On Fri, Mar 15, 2019 at 12:37:16PM +0200, Vitalii Aleksandrov wrote:
Oh, it actually does. If you use ICE=force, rtpengine
removes all ICE
candidates and inserts its own and both call participant can't to talk to
each other directly but still can use ICE to establish media streams to
rtpengine. ICE=force-relay does another cool thing. Using it call
participants try to talk directly and if they can't (both behind NAT) they
can still use "relay" candidate inserted by rtpengine and exchange media via
it. I just need a mixed behavior like default + force-relay and don't want
to hack rtpengine sources and then maintain my patches when need to update
it.
How is this any different than the default ICE setting (without rewriting
rtp)? rtpengine will add itself to ICE candidates (with a lower priority
than already present ICE). Allowing the rtpengine to be skipped entirely
if there is a better (higher priority) ICE candidate.
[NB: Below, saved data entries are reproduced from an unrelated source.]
Formula, Space group, System, Method, Remark, Result, experiment
magnesium iodide, -, "2D sheet, uniaxial ΔL/L0 = -0.8% along the in-plane direction orthogonal to a shortest lattice vector", PBEsol, -, electron affinity 2.79 eV, -
InCuH2O2, P-4m2, at 4 GPa, PBE, doubtful, density of states within about 0.2 eV of the Fermi energy 0.099 states/eV per atom, -
GeSiP2O, Cc, -, PBEsol, -, effective mass of electrons 0.40 m_e, -
ZrRuCo5Ge6 (zirconium ruthenium cobalt germanide), Cmm2, -1.5% (010) biaxial strain, PBEsol, -, density of states within about 0.4 eV of the Fermi energy 0.716 states/eV per atom; E_strained − E_unstrained 8.071 meV per atom; avg. in-plane stress (+ = tension) -6.685 GPa, -
GeSiO4, P312, -, rigid-ion Morse (force field), doubtful, average volume per atom 18.9 Å³ per atom, -
yttrium disilicide, P6/mmm, +1% (0001) biaxial strain, PBEsol, -, strain along the (0001) plane normal -0.677 %, -
zinc tungstate, -, 2D sheet, HSE06, -, ionization energy 8.80 eV, -
BaNCSCl, P21/m, +3% uniaxial strain along [010], PET-OMat-S+D3(BJ) (machine-learned potential), -, average volume per atom 23.3 Å³ per atom, unstrained BaNCSCl (P21/m): volume 23.32 Å³/atom (diffraction)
According to PET-MAD (a learned potential), a Σ17(410) grain boundary in Cu with vacancies at both the loose site and the tight site has a grain boundary segregation energy per defect of -0.335 eV and an excess volume ΔV/A of 0.842 angstrom.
Calculated properties

HISS predicts that MgAlGaSnAs4 (I-4) has a calculated Eg (direct) of 1.983 eV.

PET-MAD-S 1.6 (machine-learned potential) predicts that AuAgCl6 (R-3) has a C44 of 14.98 GPa, a Poisson's ratio (Voigt–Reuss–Hill average) of 0.274, a longitudinal acoustic velocity (polycrystalline average) of 2.859 km/s, a S-wave velocity of the polycrystalline material of 1.597 km/s and a Debye characteristic temperature from elastic data of 182.8 K.

MACE-MPA-0 (machine-learned potential) predicts that MgSbSe2I (#12) (-1.6% uniaxial strain along [100]) has a strain energy Es of 0.769 meV/atom and a uniaxial stress (+ tensile, − compressive) of -0.535 GPa.

r2SCAN gives Cd3Hg2Se5 (#119) a lowest optical phonon frequency at Γ (imaginary shown as negative) of 17.16 cm-1.

PBEsol predicts that dititanium carbide (#162) has a volume per atom of 12.7 Å³/atom.

PET-MAD-S 1.6 (machine-learned potential) gives Ta3Te4 (#176) a GH of 39.01 GPa, a Young's modulus (Voigt–Reuss–Hill average) of 96.93 GPa, a C11 of 91.11 GPa, a C12 of 41.37 GPa, a C13 of 42.93 GPa and a C33 of 137.0 GPa.

r2SCAN gives HgIn2Se2Te2 (#5) a formation energy from the elements of -0.49 eV atom⁻¹.

r2SCAN gives Ag3TaSe2Te2 (#35) an effective mass of electrons of 1.02 mₑ.

vdW-DF3-opt2 gives LiZrPtIn (F-43m) a formation energy from the elements of -0.76 eV atom⁻¹.

r2SCAN gives In4Al2PAs5 (#156) a volume per atom of 26.1 Å³/atom.

PET-OMat-S (machine-learned potential) gives In3Al2P5 (#119) (-2% biaxial strain in the (001) plane) a strain energy Es of 6.225 meV/atom and an average in-plane stress (tensile positive) of -2.105 GPa.

PBEsol predicts that AlPdGa (#187) has a volume per atom of 15.2 Å³/atom.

endpoint A with ICE support <-> rtpengine with ICE <-> endpoint B with ICE
Here RTP can go directly from A to B.
If any point doesn't support ICE, the rtpengine will be used (with ICE
for the endpoint that does support ICE) if rtpengine rewrites RTP for
legacy endpoints.
The problem of removing ICE is more apparent with more parties involved:
a <-> r1 <-> r2 <-> b
if a,r1 and r2 have ICE support but b doens't, do you want a to
communicate with r1 or r2? If you remove ICE with force-relay, it will
talk to r1, if you "do nothing", it may talk to r2 as ICE candidate.